This patchset addresses three bugs related to AMD PMU virtualization.
1. The PerfMonV2 is still available if PERCORE if disabled via
"-cpu host,-perfctr-core".
2. The second issue is that using "-cpu host,-pmu" does not disable AMD PMU
virtualization. When using "-cpu EPYC" or "-cpu host,-pmu", AMD PMU
virtualization remains enabled. On the VM's Linux side, you might still
see:
[ 0.510611] Performance Events: Fam17h+ core perfctr, AMD PMU driver.
instead of:
[ 0.596381] Performance Events: PMU not available due to virtualization, using software events only.
[ 0.600972] NMI watchdog: Perf NMI watchdog permanently disabled
To address this, we have introduced a new x86-specific accel/kvm property,
"pmu-cap-disabled=true", which disables PMU virtualization via
KVM_PMU_CAP_DISABLE.
Another previous solution to re-use '-cpu host,-pmu':
https://lore.kernel.org/all/20221119122901.2469-1-dongli.zhang@oracle.com/
3. The third issue is that unreclaimed performance events (after a QEMU
system_reset) in KVM may cause random, unwanted, or unknown NMIs to be
injected into the VM.
The AMD PMU registers are not reset during QEMU system_reset.

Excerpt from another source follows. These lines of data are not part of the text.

Relaxed structures: Im-3m Nb(110) on I4/mmm Ba3In2O6(001)

9 cells of Nb(110) on 4 of Ba3In2O6(001), with [1-1-1] along [010]; the film is strained by +3.9% and −2.0% in the plane and −1.2% along its normal. The learned potential PET-MAD placed the film on the substrate, for up to three pairs of terminations. DFT then relaxed up to 6 Å on each side of the interface, with the rest of the substrate held and the rest of the film rigid, and the same atoms of each slab alone.

The interface (Ba36In24Nb45O72), relaxed in r2SCAN+rVV10:
177
Lattice="8.3855 0 0 0 8.3855 0 0 0 56" pbc="T T F"
O 2.092 2.101 7.13
O 6.285 2.101 7.13
O 2.092 6.294 7.13
O 6.285 6.294 7.13
Ba 0.002 4.19 7.451
Ba 4.194 4.19 7.451
Ba 0.002 8.383 7.451
Ba 4.194 8.383 7.451
In 2.096 2.098 9.189
In 6.289 2.098 9.189
In 2.096 6.29 9.189
In 6.289 6.29 9.189
O 2.096 0.001 9.589
O 6.288 0.001 9.589
O -0.001 2.096 9.586
O 4.192 2.096 9.586
O 2.096 4.193 9.589
O 6.288 4.193 9.589
O -0.001 6.288 9.586
O 4.192 6.288 9.586
Ba 4.192 4.191 11.398
Ba 8.384 4.191 11.398
Ba 4.192 8.384 11.398
Ba 8.384 8.384 11.398
O 2.096 0 13.211
O 6.289 0 13.211
O 0 2.096 13.211
O 4.193 2.096 13.211
O 2.096 4.193 13.211
O 6.289 4.193 13.211
O 0 6.289 13.211
O 4.193 6.289 13.211
In 2.096 2.096 13.605
In 6.289 2.096 13.605
In 2.096 6.289 13.605
In 6.289 6.289 13.605
Ba 0 0 15.35
Ba 4.193 0 15.35
Ba 0 4.193 15.35
Ba 4.193 4.193 15.35
O 2.096 2.096 15.687
O 6.289 2.096 15.687
O 2.096 6.289 15.687
O 6.289 6.289 15.687
O 0 0 17.895
O 4.193 0 17.895
O 0 4.193 17.895
O 4.193 4.193 17.895
Ba 2.096 2.096 18.233
Ba 6.289 2.096 18.233
Ba 2.096 6.289 18.233
Ba 6.289 6.289 18.233
In 0 0 19.977
In 4.193 0 19.977
In 0 4.193 19.977
In 4.193 4.193 19.977
O 2.096 0 20.372
O 6.289 0 20.372
O 0 2.096 20.372
O 4.193 2.096 20.372
O 2.096 4.193 20.372
O 6.289 4.193 20.372
O 0 6.289 20.372
O 4.193 6.289 20.372
Ba 2.096 2.096 22.178
Ba 6.289 2.096 22.178
Ba 2.096 6.289 22.178
Ba 6.289 6.289 22.178
O 2.096 0 23.984
O 6.289 0 23.984
O 0 2.096 23.984
O 4.193 2.096 23.984
O 2.096 4.193 23.984
O 6.289 4.193 23.984
O 0 6.289 23.984
O 4.193 6.289 23.984
In 0 0 24.378
In 4.193 0 24.378
In 0 4.193 24.378
In 4.193 4.193 24.378
Ba 2.096 2.096 26.122
Ba 6.289 2.096 26.122
Ba 2.096 6.289 26.122
Ba 6.289 6.289 26.122
O 0 0 26.46
O 4.193 0 26.46
O 0 4.193 26.46
O 4.193 4.193 26.46
O 2.096 2.096 28.668
O 6.289 2.096 28.668
O 2.096 6.289 28.668
O 6.289 6.289 28.668
Ba 0 0 29.006
Ba 4.193 0 29.006
Ba 0 4.193 29.006
Ba 4.193 4.193 29.006
In 2.096 2.096 30.75
In 6.289 2.096 30.75
In 2.096 6.289 30.75
In 6.289 6.289 30.75
O 2.096 0 31.144
O 6.289 0 31.144
O 0 2.096 31.144
O 4.193 2.096 31.144
O 2.096 4.193 31.144
O 6.289 4.193 31.144
O 0 6.289 31.144
O 4.193 6.289 31.144
Ba 4.198 4.21 32.846
Ba 0 4.211 32.868
Ba 4.216 8.383 32.874
Ba 8.365 8.369 32.881
In 2.089 2.068 34.247
O 6.307 4.236 34.705
O 4.204 6.333 34.715
O 4.222 2.05 34.949
O 2.072 4.227 34.89
O 6.321 0.009 35.035
O 8.373 6.343 35.021
O 0.015 2.116 35.084
In 6.31 2.146 35.092
In 2.127 6.32 35.126
O 2.095 0.026 35.207
In 6.256 6.288 35.191
Ba 4.114 4.094 36.561
Ba 0.076 4.207 36.674
Ba 0.042 0.127 36.774
Ba 4.182 0.071 36.778
O 6.308 2.511 37.329
O 5.905 6.021 37.355
O 2.409 6.08 37.368
O 2.067 2.019 38.603
Nb 6.283 2.763 39.279
Nb 5.618 5.832 39.294
Nb 2.676 5.943 39.308
Nb 3.547 2.987 39.794
Nb 1.851 0.31 39.863
Nb 0.627 2.971 39.891
Nb 4.625 0.129 40.039
Nb 8.296 5.693 39.988
Nb 7.403 0.056 40.059
Nb 4.557 4.395 41.946
Nb 7.33 4.344 42.044
Nb 1.806 4.384 42.032
Nb 2.728 1.611 42.089
Nb 5.473 1.623 42.055
Nb 8.274 1.569 42.103
Nb 0.888 7.127 42.103
Nb 3.669 7.122 42.062
Nb 6.435 7.121 42.112
Nb 1.782 0.177 44.366
Nb 4.577 0.177 44.366
Nb 7.372 0.177 44.366
Nb 0.85 2.972 44.366
Nb 3.645 2.972 44.366
Nb 6.44 2.972 44.366
Nb 2.714 5.768 44.366
Nb 5.509 5.768 44.366
Nb 8.304 5.768 44.366
Nb 2.711 1.573 46.689
Nb 5.506 1.573 46.689
Nb 8.301 1.573 46.689
Nb 1.779 4.368 46.689
Nb 4.574 4.368 46.689
Nb 7.369 4.368 46.689
Nb 0.847 7.163 46.689
Nb 3.642 7.163 46.689
Nb 6.438 7.163 46.689
Nb 1.778 0.173 48.89
Nb 4.573 0.173 48.89
Nb 7.368 0.173 48.89
Nb 0.846 2.968 48.89
Nb 3.641 2.968 48.89
Nb 6.437 2.968 48.89
Nb 2.71 5.763 48.89
Nb 5.505 5.763 48.89
Nb 8.3 5.763 48.89

The strained slab of Im-3m Nb(110) alone (Nb45), relaxed in r2SCAN+rVV10:
45
Lattice="8.3855 0 0 0 8.3855 0 0 0 22.4" pbc="T T F"
Nb 1.767 0.17 6.646
Nb 4.562 0.17 6.646
Nb 7.357 0.17 6.646
Nb 0.835 2.965 6.646
Nb 3.631 2.965 6.646
Nb 6.426 2.965 6.646
Nb 2.699 5.76 6.646
Nb 5.494 5.76 6.646
Nb 8.289 5.76 6.646
Nb 2.7 1.569 8.881
Nb 5.495 1.569 8.881
Nb 8.29 1.569 8.881
Nb 1.768 4.364 8.881
Nb 4.564 4.364 8.881
Nb 7.359 4.364 8.881
Nb 0.837 7.159 8.881
Nb 3.632 7.159 8.881
Nb 6.427 7.159 8.881
Nb 1.769 0.172 11.198
Nb 4.564 0.172 11.198
Nb 7.359 0.172 11.198
Nb 0.837 2.967 11.198
Nb 3.632 2.967 11.198
Nb 6.428 2.967 11.198
Nb 2.701 5.762 11.198
Nb 5.496 5.762 11.198
Nb 8.291 5.762 11.198
Nb 2.698 1.567 13.521
Nb 5.493 1.567 13.521
Nb 8.288 1.567 13.521
Nb 1.766 4.362 13.521
Nb 4.561 4.362 13.521
Nb 7.356 4.362 13.521
Nb 0.835 7.157 13.521
Nb 3.63 7.157 13.521
Nb 6.425 7.157 13.521
Nb 1.765 0.167 15.722
Nb 4.56 0.167 15.722
Nb 7.355 0.167 15.722
Nb 0.833 2.962 15.722
Nb 3.628 2.962 15.722
Nb 6.424 2.962 15.722
Nb 2.697 5.758 15.722
Nb 5.492 5.758 15.722
Nb 8.287 5.758 15.722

(1) If the VM is reset (e.g., via QEMU system_reset or VM kdump/kexec) while
running "perf top", the PMU registers are not disabled properly.
(2) Despite x86_cpu_reset() resetting many registers to zero, kvm_put_msrs()
does not handle AMD PMU registers, causing some PMU events to remain
enabled in KVM.
(3) The KVM kvm_pmc_speculative_in_use() function consistently returns true,
preventing the reclamation of these events. Consequently, the
kvm_pmc->perf_event remains active.
(4) After a reboot, the VM kernel may report the following error:
[ 0.092011] Performance Events: Fam17h+ core perfctr, Broken BIOS detected, complain to your hardware vendor.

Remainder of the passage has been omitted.